Redistributing data is a long-running process that creates a large volume of network and disk activity. It can take days to redistribute some very large databases. To minimize the effects of the increased activity on business operations, system administrators can pause and resume expansion activity on an ad hoc basis, or according to a predetermined schedule. Datasets can be prioritized so that critical applications benefit first from the expansion.

In a typical operation, you run the gpexpand utility four times with different options during the complete expansion process.

  1. To create an expansion input file:

    1. gpexpand -f hosts_file
  2. To initialize segments and create the expansion schema:

    1. gpexpand -i input_file -D database_name

    gpexpand creates a data directory, copies user tables from all existing databases on the new segments, and captures metadata for each table in an expansion schema for status tracking. After this process completes, the expansion operation is committed and irrevocable.

  3. To redistribute tables:

    1. gpexpand -d duration

    At initialization, gpexpand nullifies hash distribution policies on tables in all existing databases, except for parent tables of a partitioned table, and sets the distribution policy for all tables to random distribution.

    To complete system expansion, you must run gpexpand to redistribute data tables across the newly added segments. Depending on the size and scale of your system, redistribution can be accomplished in a single session during low-use hours, or you can divide the process into batches over an extended period. Each table or partition is unavailable for read or write operations during redistribution. As each table is redistributed across the new segments, database performance should incrementally improve until it exceeds pre-expansion performance levels.

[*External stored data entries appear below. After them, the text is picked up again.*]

Calculated properties

- Ru<sub>2</sub>PtCuAl<sub>2</sub> intermetallic (space group Cmmm, no. 65): PBEsol+DMFT largest paramagnetic-state d-shell local moment at long times 0.174 Bohr magnetons, highest instantaneous on-site magnetic moment of the d electrons 1.425 Bohr magnetons, quasiparticle mass renormalization 1.208
- Zr3Rh2PdAl3 (space group P31m), Mn substituting for Rh, 1 in 6: PBEsol+DMFT largest paramagnetic-state d-shell local moment at long times 0.510 Bohr magnetons, highest instantaneous on-site magnetic moment of the d electrons 2.071 Bohr magnetons
- Fe<sub>3</sub>S<sub>4</sub> (iron(II,III) sulfide) (space group P6<sub>3</sub>/m, no. 176): PBEsol+DMFT largest paramagnetic-state d-shell local moment at long times 2.116 Bohr magnetons, highest instantaneous on-site magnetic moment of the d electrons 2.567 Bohr magnetons
- hafnium titanium nitride Hf<sub>4</sub>TiN<sub>5</sub> (space group I4/m, no. 87), (110) surface plane, 10.0 Å film: PBEsol+DMFT largest paramagnetic-state d-shell local moment at long times 0.163 Bohr magnetons, highest instantaneous on-site magnetic moment of the d electrons 1.441 Bohr magnetons, quasiparticle mass renormalization 1.081
- manganese cobalt germanide MnCoGe (space group P6<sub>3</sub>/mmc, no. 194), ruthenium substitutional on cobalt, 1 in 12: PBEsol+DMFT largest paramagnetic-state d-shell local moment at long times 2.798 Bohr magnetons, highest instantaneous on-site magnetic moment of the d electrons 3.127 Bohr magnetons
- CrB<sub>2</sub> (chromium diboride) (space group P6<sub>3</sub>/mmc, no. 194), neutral boron self-interstitial, 48-atom cell: PBEsol+DMFT largest paramagnetic-state d-shell local moment at long times 0.183 Bohr magnetons, highest instantaneous on-site magnetic moment of the d electrons 1.867 Bohr magnetons
- Ti<sub>2</sub>CoGa<sub>3</sub> intermetallic (space group P6<sub>3</sub>/mmc, no. 194), (10-10) surface plane, 8.7 Å film: PBEsol+DMFT largest paramagnetic-state d-shell local moment at long times 0.425 Bohr magnetons, highest instantaneous on-site magnetic moment of the d electrons 1.691 Bohr magnetons, quasiparticle mass renormalization 1.398
- AgMg<sub>3</sub>RhY<sub>3</sub>Zn (space group P-6, no. 174): PBEsol+DMFT largest paramagnetic-state d-shell local moment at long times 0.009 Bohr magnetons, highest instantaneous on-site magnetic moment of the d electrons 1.146 Bohr magnetons, quasiparticle mass renormalization 1.005
- Cr<sub>2</sub>Ga<sub>2</sub>SSe<sub>5</sub> (space group Cm, no. 8): PBEsol+DMFT largest paramagnetic-state d-shell local moment at long times 3.235 Bohr magnetons, highest instantaneous on-site magnetic moment of the d electrons 3.435 Bohr magnetons
- Mn3Fe5 (space group R-3m), Cu substituting for Fe (site 3 of 3), 20% Cu: PBEsol+DMFT largest paramagnetic-state d-shell local moment at long times 1.083 Bohr magnetons, highest instantaneous on-site magnetic moment of the d electrons 2.109 Bohr magnetons
- ilmenite-type magnesium metasilicate, titanium substitutional on silicon, 1 in 14: PBEsol+DMFT largest paramagnetic-state d-shell local moment at long times 0.000 Bohr magnetons, highest instantaneous on-site magnetic moment of the d electrons 1.158 Bohr magnetons
- Ta2VO6 (space group P42/mnm), Sc substituting for V, 1 in 4: PBEsol+DMFT (remark: not the ground state) largest paramagnetic-state d-shell local moment at long times 2.895 Bohr magnetons, highest instantaneous on-site magnetic moment of the d electrons 2.997 Bohr magnetons
- yttrium manganese chromium silicide YMnCrSi<sub>2</sub> (space group I-4m2, no. 119), lutetium substitutional on yttrium, 1 in 5: PBEsol+DMFT largest paramagnetic-state d-shell local moment at long times 1.934 Bohr magnetons, highest instantaneous on-site magnetic moment of the d electrons 2.611 Bohr magnetons
- ZrFe3Ge2 (space group P63/mmc), neutral Fe vacancy (14-fold site), 36-atom cell: PBEsol+DMFT largest paramagnetic-state d-shell local moment at long times 2.457 Bohr magnetons, highest instantaneous on-site magnetic moment of the d electrons 2.689 Bohr magnetons
- MnAl (space group Pm-3m), Li substituting for Al, 1 in 16: PBEsol+DMFT largest paramagnetic-state d-shell local moment at long times 2.329 Bohr magnetons, highest instantaneous on-site magnetic moment of the d electrons 2.786 Bohr magnetons
- strontium nickel aluminum germanide Sr<sub>3</sub>NiAl<sub>3</sub>Ge<sub>2</sub> (space group P-62m, no. 189): PBEsol+DMFT largest paramagnetic-state d-shell local moment at long times 0.051 Bohr magnetons, highest instantaneous on-site magnetic moment of the d electrons 0.981 Bohr magnetons
- MnHfAs2 (space group P-3m1), P substituting for As (next to 3 Hf and 3 Mn), 1 in 16: PBEsol+DMFT largest paramagnetic-state d-shell local moment at long times 3.703 Bohr magnetons, highest instantaneous on-site magnetic moment of the d electrons 3.837 Bohr magnetons
- zirconium telluride Zr<sub>5</sub>Te<sub>4</sub> (space group I4/m, no. 87), iron substitutional on zirconium (12-fold site), 1 in 15: PBEsol+DMFT largest paramagnetic-state d-shell local moment at long times 2.365 Bohr magnetons, highest instantaneous on-site magnetic moment of the d electrons 2.592 Bohr magnetons
- titanium vanadium nitride TiV<sub>3</sub>N<sub>2</sub> (space group Imma, no. 74): PBEsol+DMFT largest paramagnetic-state d-shell local moment at long times 0.292 Bohr magnetons, highest instantaneous on-site magnetic moment of the d electrons 1.865 Bohr magnetons, quasiparticle mass renormalization 1.363
- CrMnRuAs (space group F-43m), (110) surface, 8.3 Å film: PBEsol+DMFT largest paramagnetic-state d-shell local moment at long times 4.219 Bohr magnetons, highest instantaneous on-site magnetic moment of the d electrons 4.326 Bohr magnetons
- Mo2PtAl9 (space group R3): PBEsol+DMFT largest paramagnetic-state d-shell local moment at long times 0.216 Bohr magnetons, highest instantaneous on-site magnetic moment of the d electrons 1.776 Bohr magnetons
- tantalum cobalt boride Ta<sub>2</sub>Co<sub>6</sub>B (space group Fm-3m, no. 225): PBEsol+DMFT largest paramagnetic-state d-shell local moment at long times 0.164 Bohr magnetons, highest instantaneous on-site magnetic moment of the d electrons 1.416 Bohr magnetons, quasiparticle mass renormalization 1.432
- copper molybdenum oxide Cu<sub>6</sub>MoO<sub>8</sub> (space group Pm-3, no. 200): PBEsol+DMFT largest paramagnetic-state d-shell local moment at long times 1.854 Bohr magnetons, highest instantaneous on-site magnetic moment of the d electrons 2.205 Bohr magnetons
- FeNb2O6 (space group C2/m), (001) surface, 17.9 Å film: PBEsol+DMFT largest paramagnetic-state d-shell local moment at long times 3.864 Bohr magnetons, highest instantaneous on-site magnetic moment of the d electrons 3.885 Bohr magnetons
- AsMnS<sub>4</sub>, neutral manganese vacancy in a sheet, 36-atom cell: PBEsol+DMFT largest paramagnetic-state d-shell local moment at long times 2.675 Bohr magnetons, highest instantaneous on-site magnetic moment of the d electrons 3.008 Bohr magnetons
- Cu3AsS4 (space group P-43m), Pd substituting for Cu, 8.33% Pd: PBEsol+DMFT largest paramagnetic-state d-shell local moment at long times 0.260 Bohr magnetons, highest instantaneous on-site magnetic moment of the d electrons 0.827 Bohr magnetons
- FeGeNi<sub>2</sub>O<sub>6</sub> (space group R3, no. 146): PBEsol+DMFT largest paramagnetic-state d-shell local moment at long times 4.660 Bohr magnetons, highest instantaneous on-site magnetic moment of the d electrons 4.697 Bohr magnetons
- RuCo<sub>2</sub>Ni<sub>3</sub>Al<sub>6</sub> intermetallic (space group Pmm2, no. 25), gallium substitutional on nickel (next to 8 Al, 5 Ni and 1 Ru), 1 in 6: PBEsol+DMFT largest paramagnetic-state d-shell local moment at long times 0.327 Bohr magnetons, highest instantaneous on-site magnetic moment of the d electrons 1.356 Bohr magnetons
- niobium molybdenum arsenide NbMoAs<sub>2</sub> (space group Pc, no. 7): PBEsol+DMFT largest paramagnetic-state d-shell local moment at long times 0.135 Bohr magnetons, highest instantaneous on-site magnetic moment of the d electrons 1.772 Bohr magnetons, quasiparticle mass renormalization 1.117
- barium manganese rhodium arsenide BaMnRhAs<sub>2</sub> (space group I-4m2, no. 119): PBEsol+DMFT largest paramagnetic-state d-shell local moment at long times 2.349 Bohr magnetons, highest instantaneous on-site magnetic moment of the d electrons 2.912 Bohr magnetons
- tantalum vanadium germanide TaVGe (space group Imma, no. 74): PBEsol+DMFT largest paramagnetic-state d-shell local moment at long times 0.199 Bohr magnetons, highest instantaneous on-site magnetic moment of the d electrons 1.839 Bohr magnetons, quasiparticle mass renormalization 1.144
- V<sub>5</sub>S<sub>8</sub> (pentavanadium octasulfide) (space group C2/m, no. 12), gallium substitutional on sulfur (site 2 of 3), 3.12% Ga: PBEsol+DMFT largest paramagnetic-state d-shell local moment at long times 1.962 Bohr magnetons, highest instantaneous on-site magnetic moment of the d electrons 2.412 Bohr magnetons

    You may need to run gpexpand several times to complete the expansion in large-scale systems that require multiple redistribution sessions. gpexpand can benefit from explicit table redistribution ranking; see Planning Table Redistribution.

    Users can access Greenplum Database after initialization completes and the system is back online, but they may experience performance degradation on systems that rely heavily on hash distribution of tables. Normal operations such as ETL jobs, user queries, and reporting can continue, though users might experience slower response times.

    When a table has a random distribution policy, Greenplum Database cannot enforce unique constraints (such as PRIMARY KEY). This can affect your ETL and loading processes until table redistribution completes because duplicate rows do not issue a constraint violation error.

  4. To remove the expansion schema:

    1. gpexpand -c

For information about the gpexpand utility and the other utilities that are used for system expansion, see the Greenplum Database Utility Guide.